Yet here the shadow is now at least plain enough. The sinner according to God's figure before us is of all men most miserable; and now we can say that such in God's estimate are all men, if we read the type in the light of Christ. Hence the leper's apparel was to declare his misery and his grief. “His garments shall be rent, and his head shall be uncovered, and he shall cover his upper lip, and shall cry, Unclean, unclean!” Sorrow for others or at their evil it is not, but the deepest mourning for himself. The goodness of God leads the sinner to repentance. Despise not then the riches of His goodness and forbearance and long-suffering: why in presence of this, if hitherto unconcerned, perish forever? Why, according to one's hardness and impenitent heart, treasure up to oneself wrath in a day of wrath? It is the way of mercy, because it is the way of truth; and if one be in the humbling truth of his sins before God, will not He be found in the truth of His grace? The Lord Jesus gives the soul both repentance and faith. To be a sinner, refusing to own it at God's call, is a place of the utmost danger. The presence of Jesus the Son of God lays bare my real evil; His going away to the Father, the rejected One, demonstrates righteousness only there, and nothing but sin left in I the world. If I heed God's word, I cease to deny or excuse my sins, frankly confessing my ruin, with the cry, Unclean, unclean, in His ears.

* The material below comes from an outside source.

["B", 0.4788, 0.892, 0.5848], ["B", 0.0717, 0.7061, 0.6679], ["B", 0.3807, 0.6509, 0.8773], ["Sc", 0.92, 0.9214, 0.6592], ["B", 0.7156, 0.3303, 0.874], ["B", 0.1924, 0.0135, 0.6685], ["B", 0.0663, 0.3873, 0.8178], ["B", 0.4257, 0.0303, 0.896], ["O", 0.4429, 0.9439, 0.8675], ["O", 0.4905, 0.8483, 0.7128], ["O", 0.2247, 0.0487, 0.707], ["O", 0.0032, 0.7766, 0.6908], ["O", 0.0335, 0.0508, 0.7335], ["O", 0.8413, 0.3122, 0.8883], ["B", 0.4187, 0.1893, 0.8476], ["O", 0.6058, 0.1736, 0.7784], ["B", 0.471, 0.7247, 0.7212]]}, "definitions": "The barrier for holes is the channel's valence edge less the insulator's, and that for electrons is the insulator's conduction edge less the channel's. By our own rule, the glass's valence edge passes over one filled level for every 20 anions, which in oxides usually puts it 0.2 to 0.7 eV under the highest, and with nitrogen can put it further. Its conduction edge passes over up to as many empty levels that are spread over fewer than ten atoms.", "run_times": ["r²SCAN and HSE06 on the channel's crystal in our DFT code (8 atoms): 44 s on 16 vCPUs (Intel Xeon).", "melt, quench and vibrations of the glass with PET-MAD, 6 runs (125 atoms): 2,431 to 2,560 s each on 4 vCPUs (AMD EPYC).", "r²SCAN relaxation of the glass in our DFT code, 6 runs (125 atoms): 290 to 943 s each on 16 vCPUs (AMD EPYC).", "levels of the glass in our DFT code, once with HSE06 and twice with dielectric-dependent PBE0, 6 runs (125 atoms): 259 to 428 s each on 16 vCPUs (AMD EPYC, Intel Xeon).", "melt and quench of the insulator on the channel with PET-MAD, 10 runs (254 atoms): 659 to 2,481 s each on 16 vCPUs (AMD EPYC, Intel Xeon).", "r²SCAN relaxation of the stack in our DFT code, 10 runs (254 atoms): 330 to 753 s each on 16 vCPUs (AMD EPYC, Intel Xeon)."]}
"Sn", "Sn", "Sn", "Ni", "Sn", "Sn", "Sn", "Sn", "In", "In", "As", "In", "As", "As", "In", "In", "As", "As", "Ga", "Ga", "Ga", "As", "As", "Ga", "As", "As", "As", "As", "As", "In", "In", "In", "In", "Ga", "Ga", "Ga", "Ga", "As", "As", "As", "As", "As", "In", "As", "In", "As", "In", "As", "In", "Ga", "As", "Ga", "As", "Ga", "As", "Ga", "As", "As", "In", "As", "In", "As", "In", "As", "In", "Ga", "As", "Ga", "As", "Ga", "As", "Ga", "As", "As", "In", "As", "In", "As", "In", "As", "In", "Ga", "As", "Ga", "As", "Ga", "As", "Ga", "As", "As", "As", "As", "As", "In", "In", "In", "In", "Ga", "Ga", "Ga", "As", "Ga", "As", "As", "As", "In", "As", "As", "In", "In", "As", "In", "Sn", "Ni", "Sn", "Sn", "Sn", "Ni", "Sn", "Sn", "Sn", "Sn", "Ni", "Ni", "Ni", "Ni", "Sn", "Ni", "Sn", "Sn", "Sn", "Sn", "Sn", "Ni", "Ni", "Sn", "Sn", "Ni", "Ni", "Sn", "Sn", "Ni", "Ni", "Sn", "Sn", "Sn", "Sn", "Ni", "Ni", "Sn", "Sn", "Ni", "Ni", "Sn", "Sn", "Ni", "Ni", "Sn", "Sn"], "cartesian_positions_angstrom": [[-5.866, 6.009, -18.864], [0.481, 3.014, -18.603], [-7.805, 11.045, -18.711], [-1.562, 8.16, -18.654], [-6.37, 8.666, -18.658], [-0.206, 5.689, -18.517], [-8.086, 6.674, -17.675], [-1.9, 3.891, -17.568], [-5.931, 10.879, -17.091], [0.439, 7.808, -17.046], [1.84, 5.355, -16.958], [-4.156, 7.624, -16.863], [-10.148, 7.633, -16.492], [-4.183, 4.393, -16.327], [-1.9, 8.514, -16.138], [-6.868, 8.428, -16.154], [-7.705, 4.733, -16.018], [-1.127, 5.992, -15.963], [-1.461, 2.111, -15.844], [-7.922, 11.554, -15.499], [-10.46, 8.866, -13.804], [0.004, 4.746, -13.608], [-2.009, 8.698, -13.587], [-4.168, 4.518, -13.49], [-8.223, 4.466, -13.378], [-6.233, 8.892, -13.421], [-2.018, 3.079, -13.244], [-8.37, 10.406, -13.197], [-10.408, 7.343, -11.556], [-4.13, 5.88, -11.425], [-8.346, 5.952, -11.416], [0.022, 5.909, -11.421], [-2.063, 7.23, -11.433], [-6.218, 7.223, -11.424], [-8.292, 11.892, -11.274], [-2.064, 1.357, -11.317], [-8.321, 4.572, -9.352], [0.018, 4.558, -9.339], [-4.162, 4.559, -9.329], [-8.288, 10.467, -9.278], [-10.374, 8.878, -9.414], [-2.089, 8.887, -9.392], [-6.219, 8.86, -9.366], [-2.078, 2.99, -9.286], [-8.315, 5.92, -7.268], [0.0, 5.925, -7.27], [-4.158, 5.926, -7.263], [-8.292, 11.846, -7.241], [-10.379, 7.302, -7.297], [-2.08, 7.296, -7.29], [-6.234, 7.283, -7.27], [-2.069, 1.356, -7.248], [-8.308, 4.557, -5.193], [-6.231, 8.88, -5.193], [-4.154, 4.557, -5.193], [-6.231, 2.96, -5.193], [-8.308, 10.478, -5.193], [-10.385, 8.88, -5.193], [0.0, 4.557, -5.193], [-2.077, 2.96, -5.193], [-8.308, 5.92, -3.116], [-6.231, 7.283, -3.116], [-4.154, 5.92, -3.116], [-2.077, 7.283, -3.116], [-12.462, 5.92, -3.116], [-10.385, 7.283, -3.116], [0.0, 5.92, -3.116], [-2.077, 1.363, -3.116], [-8.308, 4.557, -1.038], [-6.231, 8.88, -1.038], [-4.154, 4.557, -1.038], [-6.231, 2.96, -1.038], [-8.308, 10.478, -1.038], [-10.385, 8.88, -1.038], [0.0, 4.557, -1.038], [-2.077, 2.96, -1.038], [-8.308, 5.92, 1.038], [-6.231, 7.283, 1.038], [-4.154, 5.92, 1.038], [-2.077, 7.283, 1.038], [-12.462, 5.92, 1.038], [-10.385, 7.283, 1.038], [0.0, 5.92, 1.038], [-2.077, 1.363, 1.038], [-8.308, 4.557, 3.116], [-6.231, 8.88, 3.116], [-4.154, 4.557, 3.116], [-2.077, 8.88, 3.116], [-8.308, 10.478, 3.116], [-10.385, 8.88, 3.116], [0.0, 4.557, 3.116], [-2.077, 2.96, 3.116], [-8.308, 5.92, 5.193], [-6.231, 7.283, 5.193], [-4.154, 5.92, 5.193], [-2.077, 7.283, 5.193], [-12.462, 5.92, 5.193], [-10.385, 7.283, 5.193], [0.0, 5.92, 5.193], [-2.077, 1.363, 5.193], [-4.172, 4.474, 7.165], [-8.302, 10.509, 7.246], [-0.033, 4.537, 7.245], [-8.285, 4.599, 7.327], [-6.207, 8.94, 7.216], [-10.379, 8.891, 7.298], [-2.093, 2.912, 7.312], [-2.125, 8.785, 7.346], [-4.186, 5.736, 9.276], [-8.264, 11.926, 9.27], [-0.152, 5.928, 9.278], [-6.16, 7.211, 9.185], [-8.312, 6.002, 9.423], [1.997, 7.187, 9.4], [-10.37, 7.4, 9.472], [-2.162, 7.342, 9.588], [-5.475, 3.851, 10.88], [-8.072, 10.36, 11.121], [-0.222, 4.33, 11.193], [-5.911, 8.785, 11.203], [-10.336, 9.053, 11.597], [-8.201, 4.764, 11.666], [-2.12, 2.462, 11.738], [-0.625, 8.411, 13.348], [-6.401, 4.608, 13.288], [-1.113, 5.16, 13.545], [-7.191, 11.264, 13.463], [-6.901, 7.319, 13.472], [-8.744, 5.508, 13.983], [2.273, 6.2, 14.097], [-3.999, 5.409, 14.11], [-3.984, 8.8, 14.213], [-10.056, 7.894, 14.162], [-2.358, 2.823, 14.296], [-6.306, 9.487, 15.063], [-0.009, 6.758, 15.17], [-8.003, 7.496, 15.804], [-0.346, 2.304, 15.83], [-1.713, 4.701, 16.013], [-6.61, 5.127, 15.866], [-8.588, 10.211, 16.082], [-2.312, 7.312, 16.251], [-3.576, 2.913, 16.646], [-9.781, 5.642, 16.587], [-10.388, 8.349, 16.725], [-4.164, 5.486, 16.807], [-5.578, 7.852, 16.876], [0.708, 4.991, 16.887], [-5.893, 3.503, 17.736], [-12.122, 6.434, 17.6], [-8.335, 7.939, 18.432], [-2.05, 5.059, 18.549], [-3.481, 7.432, 18.57], [2.741, 4.468, 18.429], [-1.975, 1.28, 18.694], [-8.231, 4.189, 18.72], [-5.269, 5.568, 19.264], [0.969, 2.582, 19.207], [0.407, 5.267, 19.572], [-5.863, 8.219, 19.46], [-7.287, 10.677, 19.427], [-1.046, 7.762, 19.565], [-7.622, 6.305, 20.244], [-1.356, 3.387, 20.307], [2.467, 4.767, 21.085], [-3.832, 7.785, 21.172], [-5.193, 10.232, 21.098], [1.045, 7.383, 21.083], [-3.632, 4.12, 21.395], [-9.931, 6.951, 21.34]]}}, {"contact_face": "(11-1)", "contact_strains_percent": [1.0, -6.4], "area_angstrom2": 73.8, "formula": "As39Ga18In21Ni20Sn32", "electron_barrier_eV": 0.02, "hole_barrier_eV": 0.5, "interface_energy_J_per_m2": 0.81, "k_mesh": [4, 4, 1], "largest_force_eV_per_angstrom": 0.04, "relaxation_settled": true, "thickest_mixed_layer_angstrom": 0.0, "contact_atoms": 52, "contact_atoms_over_3.6_angstrom_from_the_semiconductors": 38, "structure_from_the_learned_potential": {"lattice_angstrom": [[4.154, 5.92, 0.0], [-8.308, 5.92, 0.0], [-2.836, -1.971, 40.38]], "species": ["Ni", "Ni", "Ni", "Ni", "Ni", "Ni", "Sn", "Sn", "Sn", "Sn", "Sn", "Sn", "Sn", "Sn", "Ni", "As", "As", "As", "In", "In", "In", "Ga", "Ga", "As", "As", "Ga", "As", "As", "As", "As", "In", "In", "In", "Ga", "Ga", "Ga", "As", "As", "As", "As", "In", "As", "In", "As", "In", "Ga", "As", "Ga", "As", "Ga", "As", "As", "In", "As", "In", "As", "In", "Ga", "As", "Ga", "As", "Ga", "As", "As", "In", "As", "In", "As", "In", "Ga", "As", "Ga", "As", "Ga", "As", "As", "As", "As", "In", "In", "In", "Ga", "Ga", "Ga", "As", "As", "As", "In", "As", "In", "As", "As", "In", "Ni", "Sn", "Sn", "Sn", "Sn", "Sn", "Sn", "Sn", "Sn", "Ni", "Ni", "Ni", "Ni", "Ni", "Ni", "Sn", "Sn", "Sn", "Sn", "Sn", "Sn", "Sn", "Sn", "Ni", "Ni", "Ni", "Ni", "Ni", "Ni", "Sn", "Sn", "Sn", "Sn", "Sn", "Sn", "Sn", "Sn"], "cartesian_positions_angstrom": [[-1.819, 8.81, -18.381], [0.264, 2.881, -18.337], [-5.046, 5.501, -17.858], [1.172, 5.532, -17.814], [-4.087, 8.037, -17.548], [-2.01, 2.167, -17.562], [-1.121, 4.652, -17.034], [-3.136, 10.577, -16.965], [-3.994, 3.537, -16.807], [2.182, 3.54, -16.729], [-2.037, 7.552, -15.937], [-0.052, 1.562, -15.857], [0.978, 6.663, -15.496], [-5.006, 6.526, -15.46], [-4.128, 8.988, -15.177], [-4.242, 10.858, -13.685], [0.017, 4.625, -13.597], [-4.132, 4.642, -13.566], [-2.049, 2.898, -13.576], [-6.176, 8.972, -13.452], [-2.181, 9.133, -13.372], [0.01, 5.892, -11.457], [-4.124, 5.925, -11.429], [-2.06, 7.311, -11.477], [-6.226, 7.262, -11.461], [-4.16, 11.795, -11.368], [2.084, 7.274, -11.43], [-0.002, 4.568, -9.358], [-4.145, 4.569, -9.353], [-4.144, 10.447, -9.313],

To be light-hearted and indifferent is to defy the just sentence of God. Nor will it do to betake oneself to the external trappings of woe. We are not Jews: rites and ceremonies are but letter, and avail not. The gospel meets the sinner expressly as lost, powerless, ungodly, and His enemy; but all this is dire reality, and no form of speech. If we are insensible to our state, it is worse than form; it is hypocrisy. Christ came not to call righteous ones; but He will have sinners feel and own their sins; and if they do not, a worse thing befalls them than if they professed not His name. Hence the all-importance of life, eternal life, which where possessed makes our evil intolerable; and whether at the beginning for our state, or afterward for particular acts, it leads the believer to be grieved unto repentance. For grief according to God works out repentance unto salvation not to be regretted; whereas the grief of the world works out death.
Where the conscience answers to God's call, the outer signs of the leper's distress are reproduced in the depths of one's moral being. As the Corinthians broke down and cleared themselves in the matter of their sin and shame, which, if unjudged, would have unchurched them as corporately denying Christ's name, so one only bears aright His name individually as a Christian by inward and true renunciation of evil, each of his own. Where faith is genuine, repentance is; and this makes the truth taught by the bearing of the leper as plain as it is impressive and important. It is rending of the heart for the converted soul, rather than of his garments; real acceptance of his dishonor by his sins, bitter as it is, instead of claiming honor for his “head"; it is the “beard” no longer a display of his vigor as a man, but covered in spirit with shame. He owns himself defiled irreparably as far as he is concerned. He betakes himself to solitary confession, instead of presuming to mingle with the faithful; he truly feels that he is but a dog, and not a sheep. So the Canaanite woman was brought by grace to own the simple truth, and thereon was blessed beyond her hopes. It is the turning-point for establishment in grace, and spirituality of mind, though dependence withal on God is ever requisite.